News 12 Long Island anchor Drew Scott, 70, who joined...

News 12 Long Island anchor Drew Scott, 70, who joined the station in 1997, began covering local news when he joined Freeport radio station WGBB/1240 AM in 1972. Credit: News 12 Long Island

Drew Scott, a Long Island TV legend and a 20-year veteran at News 12, announced his retirement Sunday.

Scott, 70, has been an anchor and senior correspondent there since 1997, but has covered Long Island for various TV stations since 1973.

Scott, in an interview early Sunday afternoon, said he would make his goodbye official at the end of the 5 p.m. news broadcast.

He also anchors the 10 p.m. broadcast — his last was to be Sunday.

Scott said he plans to spend more time with his family, but also “keep busy in a new fight to halt opioid addiction in memory of my late granddaughter, Hallie Rae Ulrich.”

He said he had planned to retire before her death earlier this month.

“The time’s right,” he said. “The environment of TV news is changing and I’m slowing down a bit. I feel it especially in those snowstorms in winter.”

Scott also co-anchors a 4 p.m. and 9 p.m. newscast for News 12’s Westchester affiliate.

“Drew is a classic, street-smart TV newsman. We feel very lucky that he chose to spend such a big piece of his career with us. So many News 12ers have benefitted from his guidance and mentoring. He is a gentleman, a terrific journalist and a great friend. Our newsroom is a better place because of Drew and his work,” said Patrick Dolan, president of News 12 Networks and majority owner of Newsday Media Group.

Scott, a California native, first got into TV in 1970 when he briefly worked for a station based in Bermuda, then moved to Long Island where he has remained ever since. In 1972, he began working at WGBB/1240 AM in Freeport — Long Island’s venerable AM radio station founded in 1924.

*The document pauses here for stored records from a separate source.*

{"compound": "tetragonal TaWO₄", "space_group": "P4̄2₁m", "method": "r²SCAN", "volume [Å³/atom]": 11.5}
{"compound": "RbMnTe2", "space_group": "I-4m2", "method": "AM05", "net magnetic moment [μB/atom]": 1.00}
{"compound": "hexagonal NbSi₂(0001)", "system": "6.6 Å thick film", "method": "DFT-LDA", "remark": "doubtful: it includes the strain energy of another functional's geometry", "surface energy [J/m2]": 2.61}
{"compound": "hexagonal TiO(112̄0)", "space_group": "P6̄m2", "system": "7.0 Å thick film", "method": "PBEsol+U", "remark": "doubtful: it includes the strain energy of another functional's geometry", "surface energy [J/m2]": 2.38}
{"compound": "ferroelectric LiNbO₃", "space_group": "R3c", "lab value": "density 4.64 g/cm³ (trigonal, X-ray density), a = 5.148, c = 13.863 Å (single crystal, congruent composition)", "method": "GGA-PBE", "density [g/cm³]": 4.506, "mean distance to the nearest neighbour [Å]": 1.924, "lattice constant a [Å]": 5.190, "lattice constant c [Å]": 14.02, "mean distance from Nb to its 6 nearest neighbours [Å]": 2.022}
{"compound": "tetragonal CdF₂", "space_group": "I4/mmm", "system": "at a (001) biaxial strain of -1.2%", "lab value": "unstrained CdF2 (Fm-3m): band gap 8.0 eV (approximate value)", "method": "PBE+D4", "computed widest gap near the Fermi level [eV]": 3.105, "computed gap between filled and empty levels [eV]": 3.105}
{"compound": "TiZr2SnS8", "space_group": "C2/m", "method": "GGA-PBEsol", "volume [Å³/atom]": 22.0}
{"compound": "monoclinic ordered Si₀.₅Ge₀.₅", "space_group": "Cm", "system": "arsenic dopant on a germanium site (site 3 of 6), 1 out of 18", "method": "optB86b-vdW", "remark": "doubtful: it includes the strain energy of another functional's geometry", "substitution energy [eV]": 0.32}
{"compound": "trigonal BAs", "space_group": "P3m1", "system": "freestanding sheet, thickness 1 layer", "lab value": "bulk BAs (zinc blende, F-43m): smallest direct gap 4.12 eV (300 K, spectroscopic ellipsometry)", "method": "HSE06@PBE", "computed smallest direct gap [eV]": 1.192}
{"compound": "ScFeGe", "space_group": "P31m", "lab value": "ScFeGe (hexagonal Fe2P-type, P-62m): ordered moment 0.53 μB (single crystal, for Fe, 4 K, single-crystal neutron diffraction)", "method": "GGA-PBE", "density of states within about 0.4 eV of the Fermi level [states/eV per atom]": 0.944, "spin polarisation near the Fermi level [%]": -43.86, "largest spin moment on one atom [μB]": 1.978}
{"compound": "tetragonal Zr₂Au(100)", "space_group": "I4/mmm", "system": "5.0 Å thick film", "method": "r²SCAN", "density of states within about 0.2 eV of the Fermi level [states/eV per atom]": 1.300}
{"compound": "hexagonal PdSe(101̄0)", "space_group": "P6₃/mmc", "system": "9.9 Å thick film", "method": "PW91", "work function [eV]": 5.19}
{"compound": "trigonal NbSnSe₄", "space_group": "P3̄m1", "system": "neutral tin monovacancy, 24-atom simulation cell, with respect to the elemental phases", "method": "DFT-LDA", "formation energy [eV]": 3.39}
{"compound": "hexagonal LaCl3", "space_group": "P63/m", "system": "neutral Cl vacancy, 24-atom cell", "method": "GGA-PBE", "net spin moment of the cell [μB]": 0.994, "largest spin moment on one atom [μB]": 0.158}
{"compound": "monoclinic Al₄B₂O", "space_group": "Cm", "method": "MACE-MPA-0 (machine-learned potential)", "bulk modulus [GPa]": 77}
{"compound": "M'-YTaO₄", "system": "nitrogen dopant on an oxygen site (3-fold site), 6.25% N doping", "method": "DFT-LDA", "net spin moment of the cell [μB]": 1, "largest spin moment on one atom [μB]": 0.637}
{"compound": "monoclinic MoGeSi", "space_group": "C2/m", "method": "MACE-MPA-0 (machine-learned potential)", "formation energy [eV/atom]": -0.31}
{"compound": "hexagonal WSeTe", "space_group": "P6₃mc", "system": "freestanding sheet, number of layers: 4", "method": "PET-OMAD-S+D3(BJ) (machine-learned potential)", "cleavage energy [J/m2]": 1.07}
{"compound": "tetragonal Fe₂CoNi", "space_group": "P4/mmm", "method": "GGA-PBE", "remark": "doubtful: it includes the strain energy of another functional's geometry", "formation energy [eV/atom]": 0.01}
{"compound": "monoclinic ordered Sn₀.₅Ge₀.₅Se₂", "space_group": "P2/m", "method": "DFT-LDA", "remark": "doubtful", "density of states within about 0.2 eV of the Fermi level [states/eV per atom]": 0.171}
{"compound": "Al4AsP3", "space_group": "P-43m", "method": "DFT-LDA", "mean electron effective mass [m_e]": 0.30}
{"compound": "orthorhombic WMo₂(001)", "space_group": "Cmcm", "system": "4.4 Å thick film", "method": "GGA-PBEsol", "mean distance to the nearest neighbour [Å]": 2.552, "distance between the film's outermost nuclei [Å]": 2.104, "shortest distance between two atoms [Å]": 2.542}
{"compound": "α-quartz SiO₂(0001)", "space_group": "P3₂21", "system": "9.1 Å thick film", "lab value": "SiO2 (quartz, P3121): mean surface energy 0.78 J/m² (powder)", "method": "PBEsol+D3(BJ)", "remark": "doubtful: it includes the strain energy of another functional's geometry", "surface energy [J/m2]": 2.45}
{"compound": "trigonal Cd₂HgS₂Te(112̄0)", "space_group": "P3m1", "system": "8.6 Å thick film", "method": "GGA-PBEsol", "electron affinity [eV]": 4.27}
{"compound": "monoclinic Y₂TaNbO₈", "space_group": "P2", "method": "MACE-MPA-0 (machine-learned potential)", "volume [Å³/atom]": 12.7}
{"compound": "rhombohedral GeSb₂Se₄", "space_group": "R3m", "system": "freestanding sheet, thickness 1 layer", "method": "HSE", "remark": "doubtful", "ionization energy [eV]": 5.00}
{"compound": "monoclinic CoAg₂Cu", "space_group": "C2/m", "method": "GGA-PBEsol", "lowest optical phonon at the zone centre (negative if imaginary) [cm⁻¹]": 101.6}
{"compound": "cubic Pt₃In₇", "space_group": "Im3̄m", "system": "neutral indium monovacancy (7-fold site), In-rich limit, 40-atom supercell", "method": "GGA-PBEsol", "formation energy [eV]": 1.75}
{"compound": "tetragonal SrCo₂Ge₂(101)", "space_group": "I4/mmm", "system": "7.5 Å thick film", "method": "GGA-PBEsol", "surface energy [J/m2]": 1.33}
{"compound": "Mg5ZnO6", "system": "(100) film, about 13 Å thick, with Cu for the outermost Mg", "method": "WC", "density of states within about 0.2 eV of the Fermi level [states/eV per atom]": 0.395}
{"compound": "hexagonal ordered Al₀.₇₅Ga₀.₂₅N", "space_group": "P6₃mc", "method": "GGA-PBEsol", "volume [Å³/atom]": 10.7}
{"compound": "SnC", "system": "freestanding sheet", "method": "PBE+D3(BJ)", "electron affinity [eV]": 3.60}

He later worked as an anchor for WOR/9 and WPIX/11 — where he helped launch Independent Network News, an ambitious venture to offer network-quality news to far-flung “independent” stations unaffiliated with the three major networks broadcasting at that time. Scott was also news chief for Melville’s WLNY/55.

Scott reported more than 200 Long Island stories a year over a 45-year stretch — totaling some 9,400 reports — making him one of the most prolific and visible chroniclers of Long Island news currently still on the air. He, however, does not, hold the record at News 12: Carol Silva, Colleen McVey and Doug Geed have reported and anchored there since its launch, or shortly afterward, in 1986.

His most memorable story, he says, “had to be 9/11. We were at Ground Zero for a number of days and my beat was to cover people posting lost posters for their loved ones. It was heart-wrenching. And of course Flight TWA 800 was a huge story.

“I was also on the street when Reagan was shot in 1981, covering him for INN; [and] a few years before, at Channel 11, I was a pool reporter who covered the arraignment of David Berkowitz at Kings County Psychiatric. I was the first one he made eye contact with.”

Besides working against opioid addiction, Scott, who lives in Westhampton, says he wants to spend more time with his five grandchildren, as well as continue to do play-by-play announcing for the Westhampton Beach High School football team, the Hurricanes, “if they’ll have me.” He has been associated with the team since 1989.